No polar cod – no polar bears?

At the great Arctic show, polar bears, belugas and narwhals are the uncontested stars, but in the backstage, a huge team of small fish make it all possible.

Polar cod for breakfast?

‘Of course, also for lunch, dinner and snacks!’ would be your answer if you were an animal living in the Arctic Ocean.

Many iconic Arctic animals are directly linked to polar cod. For example, narwhals, belugas and ringed seals, rely heavily on polar cod to ingest the energy and fat necessary to survive in cold Arctic waters.

And as polar bears eat mainly ringed seals, they also depend on polar cod indirectly.

In other words: If you care about polar bears, you should care about polar cod.

The sardine of the North

Polar cod (which scientific name is Boreogadus saida and Greenlandic name is eqalugaq) are found all around the Arctic.

It is a forage fish, which means a small, energy-rich fish that serve a key ecosystem role as prey for larger fish, marine mammals, and seabirds.

So we could say it’s the sardine of the North.

Its ecological role is more related to sardines than to its well-known cousin the Atlantic cod, which is a top predator. But polar cod is very vulnerable to climate change.

Warming oceans and disappearing sea ice are affecting polar cod physiology, ecology and survival in many ways.

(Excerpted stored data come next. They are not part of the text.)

DFT results

* amorphous 1:3:6 indium-gallium-zinc oxide, O atom (neighbours Ga at 1.85 Å (which has 3 O), Zn at 1.99 Å (4 O), In at 2.17 Å (5 O); 2.41 Å from the defect) at an O vacancy (charge 0; the missing O was bonded to 1 In, 2 Ga and 1 Zn; nearest metals Ga at 1.7 Å, Ga at 1.7 Å, Zn at 1.8 Å, In at 2.7 Å and Ga at 3.2 Å), 1 eV broadening, energy scale calibrated to ZnO's measured peak: LAK with a full core hole on r2SCAN geometries (remark: not checked against measurements; a learned potential made the glass) peak cross-section of the O K-edge absorption (1st of 3 peaks) 0.79 Mb, peak cross-section of the O K-edge absorption (2nd of 3 peaks) 0.96 Mb, peak cross-section of the O K-edge absorption (3rd of 3 peaks) 0.50 Mb
* amorphous 4:2:3 indium-gallium-zinc oxide, O atom (neighbours In at 2.08 Å (which has 4 O), In at 2.09 Å (5 O), In at 2.21 Å (6 O); 2.28 Å from the defect) at an O vacancy (charge +2; the missing O was bonded to 4 In; nearest metals In at 2.3 Å, In at 2.3 Å, In at 2.6 Å, In at 2.6 Å and In at 3.3 Å), 1 eV broadening, energy scale calibrated to ZnO's measured peak: LAK with a full core hole on r2SCAN geometries (remark: not checked against measurements; a learned potential made the glass) peak cross-section of the O K-edge absorption (1st of 3 peaks) 1.12 Mb, peak cross-section of the O K-edge absorption (2nd of 3 peaks) 0.50 Mb, peak cross-section of the O K-edge absorption (3rd of 3 peaks) 0.53 Mb
* amorphous In-Ga oxide (In:Ga = 3:1), O atom (neighbours Ga at 1.84 Å (which has 4 O), In at 2.10 Å (6 O), In at 2.17 Å (6 O); 2.51 Å from the defect) at an O vacancy (charge 0; the missing O was bonded to 1 In and 2 Ga; nearest metals Ga at 1.5 Å, In at 1.9 Å, Ga at 2.4 Å, Ga at 2.7 Å and Ga at 3.5 Å), 1 eV broadening, energy scale calibrated to ZnO's measured peak: r2SCAN with half a core hole (remark: not checked against measurements; a learned potential made the glass) peak cross-section of the O K-edge absorption (1st of 2 peaks) 0.83 Mb, peak cross-section of the O K-edge absorption (2nd of 2 peaks) 0.97 Mb
* non-crystalline InGaZnO4, O atom (of a hydroxyl; neighbours In at 2.23 Å (which has 5 O), In at 2.28 Å (6 O), In at 2.52 Å (6 O); H at 0.974 Å; 0.97 Å from the defect) at interstitial H (charge +1; as a hydroxyl; nearest metals In at 2.4 Å, In at 2.6 Å, Ga at 2.9 Å, In at 3.0 Å and Ga at 3.1 Å), 1 eV broadening, energy scale calibrated to ZnO's measured peak: LAK with a full core hole on r2SCAN geometries (remark: not checked against measurements; a learned potential made the glass) peak cross-section of the O K-edge absorption (1st of 2 peaks) 1.66 Mb, peak cross-section of the O K-edge absorption (2nd of 2 peaks) 0.77 Mb
* amorphous 2:1:2 indium-gallium-zinc oxide, O atom (neighbours Ga at 1.85 Å (which has 4 O), Ga at 1.87 Å (4 O), Zn at 2.09 Å (3 O); 3.16 Å from the defect) at an O vacancy (charge 0; the missing O was bonded to 1 In, 1 Ga and 2 Zn; nearest metals Zn at 1.6 Å, Ga at 1.8 Å, Zn at 1.8 Å, In at 2.9 Å and Zn at 3.4 Å), 1 eV broadening, energy scale calibrated to ZnO's measured peak: r2SCAN with half a core hole (remark: not checked against measurements; a learned potential made the glass) peak cross-section of the O K-edge absorption (1st of 4 peaks) 0.87 Mb, peak cross-section of the O K-edge absorption (2nd of 4 peaks) 1.17 Mb, peak cross-section of the O K-edge absorption (3rd of 4 peaks) 1.36 Mb, peak cross-section of the O K-edge absorption (4th of 4 peaks) 0.48 Mb
* amorphous In-Ga-Zn oxide (In:Ga:Zn = 10:1:1), O atom (of a hydroxyl; neighbours Zn at 2.12 Å (which has 4 O), In at 2.19 Å (5 O), In at 2.20 Å (6 O); H at 0.982 Å; 0.98 Å from the defect) at interstitial H (charge +1; as a hydroxyl; nearest metals In at 2.5 Å, In at 2.6 Å, Zn at 2.8 Å, In at 3.1 Å and Ga at 3.3 Å), 1 eV broadening, energy scale calibrated to ZnO's measured peak: LAK with a full core hole on r2SCAN geometries (remark: not checked against measurements; a learned potential made the glass) peak cross-section of the O K-edge absorption (1st of 3 peaks) 1.35 Mb, peak cross-section of the O K-edge absorption (2nd of 3 peaks) 1.15 Mb, peak cross-section of the O K-edge absorption (3rd of 3 peaks) 0.74 Mb
* amorphous 4:1:1 indium-gallium-zinc oxide, mean spectrum of 8 random O atoms, defect-free, quenched sample 4, 1 eV broadening, energy scale calibrated to ZnO's measured peak: LAK with a full core hole on r2SCAN geometries (remark: not checked against measurements; a learned potential made the glass) peak cross-section of the O K-edge absorption (1st of 2 peaks) 0.92 Mb, peak cross-section of the O K-edge absorption (2nd of 2 peaks) 0.83 Mb
* amorphous 5:1:6 indium-gallium-zinc oxide, O atom (neighbours Zn at 1.94 Å (which has 5 O), In at 2.04 Å (6 O), In at 2.18 Å (4 O); 3.98 Å from the defect) at an O vacancy (charge 0; the missing O was bonded to 2 In, 1 Ga and 1 Zn; nearest metals Ga at 1.6 Å, In at 1.8 Å, Zn at 2.3 Å, In at 2.7 Å and In at 3.5 Å), 1 eV broadening, energy scale calibrated to ZnO's measured peak: LAK with a full core hole on r2SCAN geometries (remark: not checked against measurements; a learned potential made the glass) peak cross-section of the O K-edge absorption (1st of 4 peaks) 0.81 Mb, peak cross-section of the O K-edge absorption (2nd of 4 peaks) 0.79 Mb, peak cross-section of the O K-edge absorption (3rd of 4 peaks) 0.55 Mb, peak cross-section of the O K-edge absorption (4th of 4 peaks) 0.52 Mb
* a-In-Zn-O (cation ratio In:Zn = 1:1), O atom (neighbours In at 2.09 Å (which has 5 O), In at 2.19 Å (6 O), In at 2.28 Å (6 O), In at 2.34 Å (5 O); 2.37 Å from the defect) at an O vacancy (charge +2; the missing O was bonded to 3 In and 1 Zn; nearest metals Zn at 2.1 Å, In at 2.2 Å, In at 2.5 Å, In at 2.7 Å and Zn at 3.4 Å), 1 eV broadening, energy scale calibrated to ZnO's measured peak: LAK with a full core hole on r2SCAN geometries (remark: not checked against measurements; a learned potential made the glass) peak cross-section of the O K-edge absorption (1st of 4 peaks) 1.07 Mb, peak cross-section of the O K-edge absorption (2nd of 4 peaks) 0.68 Mb, peak cross-section of the O K-edge absorption (3rd of 4 peaks) 0.65 Mb, peak cross-section of the O K-edge absorption (4th of 4 peaks) 0.38 Mb
* amorphous 1:1:4 indium-gallium-zinc oxide, O atom (of a hydroxyl; neighbours Zn at 2.01 Å (which has 4 O), Zn at 2.12 Å (4 O), In at 2.14 Å (5 O); H at 1.011 Å; 1.01 Å from the defect) at interstitial H (charge +1; as a hydroxyl; nearest metals Zn at 2.3 Å, Zn at 2.4 Å, Zn at 2.4 Å, In at 2.5 Å and Zn at 2.6 Å), 1 eV broadening, energy scale calibrated to ZnO's measured peak: r2SCAN with a full core hole (remark: not checked against measurements; a learned potential made the glass; includes a lasting rearrangement of the glass) peak cross-section of the O K-edge absorption (1st of 2 peaks) 1.60 Mb, peak cross-section of the O K-edge absorption (2nd of 2 peaks) 0.46 Mb
* amorphous 2:1:1 indium-gallium-zinc oxide, O atom (neighbours In at 2.06 Å (which has 5 O), In at 2.13 Å (6 O), In at 2.15 Å (5 O); 2.97 Å from the defect) at an O vacancy (charge +2; the missing O was bonded to 1 In and 2 Ga; nearest metals In at 2.1 Å, Ga at 2.6 Å, Ga at 2.7 Å, Zn at 3.2 Å and In at 3.3 Å), 1 eV broadening, energy scale calibrated to ZnO's measured peak: r2SCAN with a full core hole (remark: not checked against measurements; a learned potential made the glass) peak cross-section of the O K-edge absorption (1st of 3 peaks) 0.90 Mb, peak cross-section of the O K-edge absorption (2nd of 3 peaks) 0.94 Mb, peak cross-section of the O K-edge absorption (3rd of 3 peaks) 0.41 Mb
* amorphous 5:1:3 indium-gallium-zinc oxide, O atom (neighbours Zn at 1.92 Å (which has 4 O), In at 2.04 Å (6 O), In at 2.06 Å (6 O)), defect-free, quenched sample 4, 1 eV broadening, energy scale calibrated to ZnO's measured peak: r2SCAN with a full core hole (remark: not checked against measurements; a learned potential made the glass) peak cross-section of the O K-edge absorption (1st of 2 peaks) 0.84 Mb, peak cross-section of the O K-edge absorption (2nd of 2 peaks) 0.76 Mb
* a-In-Ga-O (cation ratio In:Ga = 1:1), O atom (neighbours Ga at 1.80 Å (which has 4 O), Ga at 1.96 Å (5 O), In at 2.05 Å (7 O)), defect-free, quenched sample 1, 1 eV broadening, energy scale calibrated to ZnO's measured peak: LAK with a full core hole on r2SCAN geometries (remark: not checked against measurements; a learned potential made the glass) peak cross-section of the O K-edge absorption (1st of 3 peaks) 1.10 Mb, peak cross-section of the O K-edge absorption (2nd of 3 peaks) 0.64 Mb, peak cross-section of the O K-edge absorption (3rd of 3 peaks) 0.76 Mb
* non-crystalline Ga2O3, O atom (neighbours Ga at 1.88 Å (which has 5 O), Ga at 1.92 Å (4 O), Ga at 1.99 Å (6 O)), defect-free, quenched sample 4, 1 eV broadening, energy scale calibrated to ZnO's measured peak: r2SCAN with half a core hole (remark: not checked against measurements; a learned potential made the glass) peak cross-section of the O K-edge absorption (1st of 4 peaks) 1.03 Mb, peak cross-section of the O K-edge absorption (2nd of 4 peaks) 0.92 Mb, peak cross-section of the O K-edge absorption (3rd of 4 peaks) 0.91 Mb, peak cross-section of the O K-edge absorption (4th of 4 peaks) 0.50 Mb
* non-crystalline In2O3, O atom (neighbours In at 2.09 Å (which has 5 O), In at 2.12 Å (5 O), In at 2.23 Å (7 O)), defect-free, quenched sample 1, 1 eV broadening, energy scale calibrated to ZnO's measured peak: r2SCAN with a full core hole (remark: not checked against measurements; a learned potential made the glass) peak cross-section of the O K-edge absorption (1st of 4 peaks) 1.04 Mb, peak cross-section of the O K-edge absorption (2nd of 4 peaks) 0.68 Mb, peak cross-section of the O K-edge absorption (3rd of 4 peaks) 0.80 Mb, peak cross-section of the O K-edge absorption (4th of 4 peaks) 0.49 Mb
* amorphous 1:2:1 indium-gallium-zinc oxide, O atom (neighbours Ga at 1.84 Å (which has 4 O), Ga at 1.86 Å (4 O), Zn at 1.89 Å (4 O); 2.48 Å from the defect) at an O vacancy (charge +2; the missing O was bonded to 3 Ga; nearest metals Ga at 2.5 Å, Ga at 2.7 Å, Ga at 3.3 Å, Zn at 3.3 Å and Zn at 3.4 Å), 1 eV broadening, energy scale calibrated to ZnO's measured peak: r2SCAN with half a core hole (remark: not checked against measurements; a learned potential made the glass; includes a lasting rearrangement of the glass) peak cross-section of the O K-edge absorption (1st of 2 peaks) 1.33 Mb, peak cross-section of the O K-edge absorption (2nd of 2 peaks) 0.84 Mb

For these reasons, scientists have in recent years had an increased interest in polar cod.

Greenland is a highly relevant place to study polar cod. First, because many species preying on polar cod are economically and culturally important in Greenland, hence a decline in polar cod populations will have important societal implications.

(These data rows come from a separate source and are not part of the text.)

Calculated properties

crystal	space group	case	theory	calculated band gap [eV]	lab value
Ni2GaP	-	slab cut parallel to the (010) plane, roughly 8 angstroms thick, using the ordered phase's crystallographic axes	PBEsol+DMFT	0.00	-
CsGaBr4	Pnma, orthorhombic	(100) surface, 6.1 Å thin film	GW (G₀W₀@r2SCAN)	7.93	-
FeNi2	Cmcm	(001) surface, 5.2 Å film	HISS	0.00	-
IrPtSn4	P4/mmm, tetragonal	(101) surface, 11.1 Å thin film	DFT (PBEsol)	0.00	-
ordered TlGaS1.5Se0.5	Pm, monoclinic	-	HSE06 hybrid DFT	1.92	-
Rh5Zn	P4/mmm, tetragonal	(101) surface, 5.2 Å thin film	r2SCAN meta-GGA	0.00	-
RbLi2InCl6	R-3, rhombohedral	(11-20) surface, 6.4 Å thin film	HSE06 hybrid DFT	4.76	-
RhPd4Zn5	P4/mmm, tetragonal	(101) surface, 8.9 Å thin film	HSE06 hybrid DFT	0.00	-
Ta2Rh2In	I4/mmm, tetragonal	-	PBEsol+DMFT	0.00	-
SrAuIn	Pnma, orthorhombic	(100) surface, 15.3 Å thin film	HSE06 hybrid DFT	0.00	-
SrNi4In2	I4/mcm, tetragonal	-	mBEEF	0.00	-
TiMo	Pmmn	(010) surface, 4.7 Å film	DFT (PBEsol)	0.00	-
ordered W0.75Mo0.25C	P-6m2, hexagonal	(11-20) surface, 7.2 Å thin film	HSE06 hybrid DFT	0.00	-
LaIr2B2C	I4/mmm, tetragonal	-	sX-LDA	0.00	-
W2Mo	I4/mmm, tetragonal	(110) surface, 11.1 Å thin film	HSE03	0.00	-
Zn2In3	-	slab cut parallel to the (100) plane, approx. thickness 11 Å, Mg instead of the outermost In	DFT-LDA	0.00	-
ScNiSi3	Cmmm	-	HSE06 hybrid DFT	0.00	-
La2NiGaSi2	Imm2, orthorhombic	(100) surface, 4.1 Å thin film	r2SCAN meta-GGA	0.00	-
CaLa4Au5	-	slab cut parallel to the (110) plane, parent-cubic {110} orientation, thickness of about 10 Å, with replacement of the outermost calcium by strontium	HSE06 hybrid DFT	0.00	-
ordered Cd0.8Zn0.2S0.6Se0.4	Cm, monoclinic	(010) surface, 4.1 Å thin film	HSE03	2.89	-
NbTi2C3	P-3m1	-	HSE12	0.00	-
anti-PbCl2-type Rb2Te	-	-	HSE06 hybrid DFT	2.50	Rb2Te (phase not stated): band gap 3.3 eV
paramontroseite VO2	Pnma	(100) surface, 13.9 Å film	DFT (PBEsol)	0.00	bulk VO2 (monoclinic): band gap 0.7 eV (semiconducting phase below 67 C)
Sc3Te	Cmcm, orthorhombic	-	DFT (PBEsol)	0.00	-
Hf2Ru6C	Fm-3m, cubic	(111) surface, 18.3 Å thin film	HISS	0.00	-
VCr3	Cmcm, orthorhombic	(001) surface, 6.0 Å thin film	HSE06 hybrid DFT	0.00	-
α-SnSe	Pnma, orthorhombic	-	r2SCAN-L	0.75	band gap 0.9 eV (Pnma, indirect)
Ca3AgIn2	P4/mmm, tetragonal	(110) surface, 5.2 Å thin film	DFT (PBEsol)	0.00	-
Ti2NbCN2	I4mm, tetragonal	(110) surface, 4.3 Å thin film	HSE06 hybrid DFT	0.00	-
BiSb3Te6	Imm2, orthorhombic	-	HSE12s	0.00	BiSb3Te6 (alloy, R-3m): band gap 0.17 eV (FTIR absorption edge)
PbCdBr2I2	C2/m	sheet, 4 layers	r2SCAN+D3(BJ)	2.99	-
HfZr2N	Immm	(010) surface, 4.4 Å film	r2SCAN meta-GGA	0.00	-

{"formula": "triclinic PdS2", "sg": "P-1", "experimental value": "PdS2 (Pbca): band gap 0.7 eV", "xc": "hybrid DFT (HSE06)", "theoretical band gap [eV]": 1.67}
{"formula": "monoclinic Tb4As2Se3", "sg": "Cm", "xc": "r²SCANh", "remark": "4f levels left out", "theoretical band gap [eV]": 0.85}
{"formula": "rhombohedral Ba2MnTiO6", "sg": "R3m", "xc": "hybrid DFT (HSE06)", "theoretical band gap [eV]": 3.64}
{"formula": "GdLuO3", "sg": "R-3", "xc": "hybrid DFT (HSE06)", "theoretical band gap [eV]": 5.69}
{"formula": "tetragonal Ba2O(O2)", "sg": "P4/nmm", "xc": "DFT (r2SCAN)", "theoretical band gap [eV]": 1.88}
{"formula": "hexagonal Ir9Zn5GaSi3", "sg": "P-6m2", "xc": "DFT (r2SCAN)", "theoretical band gap [eV]": 0.00}
{"formula": "tetragonal CsIn4As3S2", "sg": "P-4m2", "xc": "G0W0 with spin-orbit coupling", "theoretical band gap [eV]": 1.13}
{"formula": "monoclinic BaSc31S32", "sg": "Pm", "xc": "DFT (r2SCAN)", "theoretical band gap [eV]": 0.00}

Second, because it comprises regions where polar cod are struggling to survive and regions where they seem to be doing well for now.

Polar cod have a central role in the transfer of energy and nutrition within the Arctic marine food webs, which has important economical, cultural, societal and spiritual meaning for human communities.

Co-producing knowledge

Now polar cod is the star of a new research project entitled ‘Eqalugaq - Co-producing knowledge on polar cod in Greenland’ funded by the Arctic Environmental Support Program of the Danish Environmental Agency.

The inter-disciplinary project covers a broad range of subjects and methods. Over the next two years, a team of fifteen researchers from Greenland, Denmark and Canada will, in collaboration with communities in different parts of Greenland, use traditional knowledge and natural sciences to tackle key questions about polar cod around Greenland.

For example, we want to provide information on the abundance and distribution of polar cod around Greenland, and to determine if these have changed over the last decades.

We also want to study how polar cod is linked with its environment and how important it is for seabirds and marine mammals.

How will it cascade in the ecosystem?

To answer our questions we will for example interview knowledge holders such as fishers and hunters, sample fish with trawl nets, use sonar technology and analyze the stomach content of birds and marine mammals.

We will also use video recordings of seabirds bringing food to their nest, to determine the importance of polar cod in the chicks’ diet.

By bridging different knowledge systems and drawing upon all relevant sources of information, we will certainly get closer in our quest to anticipate how future changes

in polar cod populations will cascade in the ecosystem.

So no polar cod, no polar bears – really?

Of course, it is not that straightforward. Polar bears can eat other prey than ringed seals and ringed seals can eat other prey than polar cod. But in both cases, this is by far their favorite meals, the kind that one never gets tired of eating again, and again, and again.